The second time—and the more important one, because it proves that DM machinery was not central to Morris’s thinking—occurred after my graduation, when I entered an old stomping ground of Morris’s: split agreement in Semitic verbs. Morris’s own analysis, published in a 1997 paper (very much in line with Noyer), relied on two morphological operations, fission and impoverishment, and needed each morpheme to be stipulated as a prefix or suffix. I countered that the effects of fission and affixal position followed from general properties of the mapping from syntax, and that the need for impoverishment was based on misanalysis of the data. I’d never known him happier than in that moment. I have that image of him, frozen in time, in my mind’s eye as I write this now.
4. The perfect example
The first year of an MIT PhD involves a survey course, called Survey. It introduces students to faculty members who aren’t teaching the introductory courses. Morris, though already retired, was one of the invitees and I still remember his talk in surprising detail, down to individual examples he used. What gripped me was the way the whole presentation unfurled from a single, perfectly chosen example (two verb forms in Russian). Every subsequent fact refined the initial hypothesis and pushed inexorably towards the next. It was like watching a professional pool player. You think you see them prepare to sink the yellow ball, but when you shift focus, you see the same shot has set things up perfectly for the blue ball.
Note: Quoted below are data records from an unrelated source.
Computed values

We ran rVV10 on SnZnO2 (space group P4mm) and found that its volume is 17.4 Å³ per atom.
As measured, ZrTiO4 (orthorhombic alpha-PbO2 type, disordered, Pbcn) has a formation enthalpy of -2015 kJ/mol (powder, 298 K, oxide-melt solution calorimetry with tabulated oxide enthalpies). When rhombohedral zirconium titanate (space group R-3m) is calculated with PBE, the formation energy is -3.04 eV per atom.
We ran r2SCAN on orthorhombic NbMoC2 (space group Pmm2) and found that its density of states within about 0.2 eV of the Fermi level is 0.611 states/eV per atom and its mean Fermi velocity is 3.680 10⁵ m/s.
As measured, RbLuS2 (R-3m) has a volume of 26.25 Å³/atom (293 K, diffraction). When rhombohedral RbLuS2 (space group R-3m) is calculated with PBE, the volume is 26.6 Å³ per atom.
We ran r²SCAN+rVV10 on a nanosheet of Li3AlGa2S6 and found that its electron affinity is 4.09 eV.
When SnSi3Ge4 (space group Amm2) (-3% biaxial strain in the (001) plane) is calculated with PBE, the lowest optical phonon at the zone centre (negative if imaginary) is 40.71 cm⁻¹.
We ran MACE-MPA-0 (machine-learned potential) on monoclinic Pt2Ir2GeSi3 (space group Pm) and found that its lowest optical phonon at the zone centre (negative if imaginary) is 55.46 cm⁻¹.
When tetragonal ZnLaScO4 (space group I4mm) is calculated with PBE, the theoretical smallest direct gap is 1.690 eV.
We ran PBE on rhombohedral NaLiNb2O6 (space group R3) (at 3 GPa) and found that its volume is 11.6 Å³ per atom.
When a nanosheet of CuC2N2Se2 is calculated with PW91, the work function is 5.22 eV.
We ran PBE on orthorhombic PdNi3GeSi (space group Pmma) (at 6 GPa) and found that its density of states within about 0.4 eV of the Fermi level is 0.557 states/eV per atom.
When trigonal Ga4Al2P3As3 (space group P3m1) is calculated with SevenNet-l3i5 (machine-learned potential) (remark: without LO-TO splitting), the highest zone-center phonon is 385 cm⁻¹.
Experimentally, HfTiO4 (orthorhombic alpha-PbO2 type, disordered, Pbcn) has a formation enthalpy of -2034 kJ/mol, or -3.513 eV/atom (powder, 298 K, oxide-melt solution calorimetry with tabulated oxide enthalpies). When tetragonal hafnium titanate (space group P-4m2) is calculated with PBEsol, the formation energy is -3.30 eV per atom.
When orthorhombic Co4Pd3Ni (space group Amm2) is calculated with LAK (remark: doubtful: it includes the strain energy of another functional's geometry), the formation energy is 0.11 eV per atom.
When cubic PrAu2Cd (space group Fm-3m) (+2.25% biaxial strain in the (001) plane, other dimensions held) is calculated with r2SCAN (remark: not the ground state; doubtful: the cells may be in different spin or electronic states, so their differences needn't come from the stated change), the magnetic moment is 0.62 μB per atom.
We ran HSE06 on a nanosheet of Ga2TeSe and found that its theoretical band gap is 2.50 eV.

Morris thought readers should sweat over papers. Major papers need multiple readings. Understanding takes effort. But he didn’t think the responsibility lay only with the reader. Authors had to be clear, they had to be explicit. His approach to examples distilled this to its essence. The perfect fact, free from distractors, could encapsulate a problem, set up the solution, and trigger the domino chain of reasoning between them.
5. Curiosity
Morris taught many lessons. Be clear. Be explicit. Be honest. … Build an edifice. Be a genius. (Some of them are easier than others.) For me, the core is to be true to your own curiosity. This lesson took many forms. His job advice to me: “Figure out the job you want and then persuade someone to give it to you”! But I found it most apparent in his analysis of Psalm 23, “The Lord is my shepherd”. It touches me to recall this today, as he read Psalm 23 at the memorial service to Ken Hale, to whom I also owe so much.
Biblical poetics revolves around syllable counts. It’s not overly sophisticated metrically, but at some point, Morris must have slotted the psalm into Metrical Grid notation. (I can still see his thin-pencil x marks on scrap paper.) Maybe it was in his kitchen before dawn and he got up at some point, leaving his notes on the table. Returning, he might have seen them rotated through 90 degrees. And that was the eureka moment. Suddenly, he saw not a grid, but a building. Searching further, he found depictions on coins and in artwork of the Second Temple in Jerusalem, built after the Babylonian exile and of which the Western Wall is the only remnant. They corresponded quite exactly to his grid.
It is hard to overvalue this discovery. The 23rd is amongst the most widely known of the psalms. It is recited weekly in the Jewish liturgy. But graphic poetry is Hellenic. The rabbinic tradition would have been blind to it. The Greeks with their Septuagint would have been deaf to it. It took Morris to cut through millennia and connect at a new and personal level with the artist who wrote it. This was Morris at his most iridescent, pursuing his curiosity and unearthing riches.
The family, friends, colleagues, and students who gather to remember Morris today are testament to the depth and beauty of the connections he forged. Long may they live after him.